Friday, December 2, 2016

Five feet of Sea Level Rise by 2050? Ten feet at New Orleans in that Case.

I have recently found out that because of the destabilisation of the Greenland and West Antarctic Ice Sheets in general, and the Pine Island Glacier in particular, we could see five feet of global mean sea-level rise by 2050.  Due to the gravity effects of the loss of ice at the poles, New Orleans will see twice as much seal level rise as the global mean.

Meltwater from the east end of the East Antarctica ice sheet.
As if Greenland and West Antarctica ice melt weren't bad enough.

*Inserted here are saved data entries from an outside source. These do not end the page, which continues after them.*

a-Ga7As25Sb10Se58 (at.%) by ML-HSE06 (remark: a learned potential made the glass) -> estimated electronic gap not counting tail states 2.07 eV
CaPb5Sn4 (Cmmm, No. 65) by ML-r2SCAN -> formation energy per atom -0.06 eV/atom
BaBiCuO6 (P-31c), N on O's site by ML-r2SCAN with HSE06 band edges (remark: further charges may be stable) -> (−/0) acceptor level above the valence band 2.03 eV
C3Y4 (I-43d, No. 220), Y vacancy (Va_Y) diffusion, ion charge: 3, path: the easiest by ML-r2SCAN on a learned potential's paths -> migration energy barrier 0.81 eV
CuP3Rh5V4 (C2/m, No. 12) by ML-HSE06 -> estimated energy gap 0.00 eV
In3S14Sb5Si2 (Pmn2_1, No. 31) by ML-r2SCAN -> static k value 27.1
P-3m1 SnS2(0001) on F-43m AlAs(110) by ML-r2SCAN+rVV10 (remark: this method failed a lab check) -> interfacial work of separation 0.25 J m-2
Al5CuMg2(041) slab (Pbam, No. 55) by ML-RPBE -> hydrogen adsorption energy calculated with the RPBE functional -0.04 eV
Ni50Zn50 metallic glass by ML-r2SCAN (remark: a learned potential made the glass; the modulus is about 15% above a fully relaxed glass's) -> Young's modulus 99 GPa
beta-CrK2O4 by ML-r2SCAN (remark: without LO-TO splitting) -> highest Γ-point phonon frequency 965 cm-1
a-SnO2–SiO2–ZnO (80 mol% SnO2, 11 mol% SiO2, 9 mol% ZnO) by ML-r2SCAN (remark: a learned potential made the glass) -> static relative permittivity εr 13.6
F12ORb2Zr3 (R-3m, No. 166) by ML-optB86b-vdW -> formation energy per atom -3.71 eV/atom
ML SnO supported on Rh(111) by ML-r2SCAN+rVV10 with HSE06 band edges (remark: this method failed a lab check) -> Schottky barrier height for electrons 1.81 eV
LaP2RbS6(10-1) slab (P-1, No. 2), from the bulk band edges by ML-HSE06 -> ionization energy 6.11 eV
AgKO6P2 (P2_1/c, No. 14) by ML-r2SCANh -> static k value 6.09
AgNbS4 (P1) by ML-HSE06 -> clamped-ion dielectric permittivity ε(∞) 7.27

This is six feet rise in sea level at New Orleans.
This is from a global mean of three feet.
Source: New Orleans Advocate 
From The Huffington Post, 18 November 2016, U.S. Climate Envoy Jonathan Pershing: Five Feet Of Sea Level Rise By 2050 Possible.
The mood in Marrakech was somber when top climate envoy for President Barack Obama Jonathan Pershing dropped a bombshell on observers gathered there: The rapid warming in polar regions the world is now witnessing may result in five feet—or 1.5 meters— of sea level rise by 2050. 
Pershing had met earlier with State Department Secretary John Kerry in Morocco at the 22nd UN Conference of the Parties to the UN Framework Convention on Climate Change, or COP22. Kerry had just returned from a trip to Antarctica. According to Pershing, Kerry told him that the Pine Island Glacier in Antarctica “is moving very fast and when it goes, we will see 1.5 meters of sea level rise by 2050.” 
“Five feet of sea level rise in less than 35 years — that is really soon,” said Pershing. “There are 65 million people now living in a state of conflict and 140 million who live less than 3 feet above sea level.
I had reported on the effects of gravity influences on the effect on sea level rise at New Orleans here, based on information reported in the New Orleans Advocate, which has come out with a new article November 23rd on local sea level rise this century: Study hands New Orleans bleak sea rise outlook, with some of highest projections in the world.
Just when you think the news about sea level rise couldn’t get much worse for New Orleans, it has. 
According to a study released this month, the city will experience one of the highest increases in sea level among 138 coastal cities around the planet because of its location on the northern Gulf of Mexico. 
New Orleans could see as much as 14.5 inches of sea level rise by 2040, and 6.5 feet by 2100 if the world doesn’t act quickly to lower greenhouse gas emissions, the main driver of global warming. 
The populated parts of the city, of course, are protected by levees rising to about 22 feet. The increase would be most evident outside the levees
Of course the study that predicts a 14.5 inches' rise by 2040 and 6.5 feet by 2100 does not take into account the above information about the increasingly rapid disintegration of the Greenland and Antarctica ice caps that Pershing dropped on the climate change conference in Marrakesh.

And the ice melt has started on East Antarctica as well, at its east end, reported by Robertscribbler on November xx: Did Föhn Winds Just Melt Two Miles of East Antarctic Surface Ice in One Day?
Supraglacial lake is just another word for a surface glacial melt lake. And these new lakes pose a big issue for ice sheet stability. Surface melt lakes are darker than white glacier surfaces. They act as lenses that focus sunlight. And the comparatively warm waters of these lakes can flood into the glacier itself — increasing the overall heat energy of the ice mass.

But water at the glacier surface doesn’t just sit there. It often bores down into the ice sheet — producing impacts for months and years after the surface lake’s formation. Sub surface lakes can form in the shadow of surface ponds. Transferring heat into the glacier year after year. In other cases, water from these lakes punches all the way to the glacier’s base. There the added lubrication of water speeds the glacier’s flow. All of these processes generate stresses and make glaciers less stable. And it is the presence of surface melt ponds that has been responsible for so much of Greenland’s speeding melt during recent years.
Now, a similar process is impacting the largest concentration of land ice on the planet. And while Greenland holds enough ice to raise sea levels by around 21 feet, East Antarctica contains enough to lift the world’s oceans by about 195 feet. Surface melt there, as a result, produces considerably more risk to the coastal cities of the world.
In other words, it looks like even Pershing's dire warning at Marrakesh recently is now outdated. Oh, crap.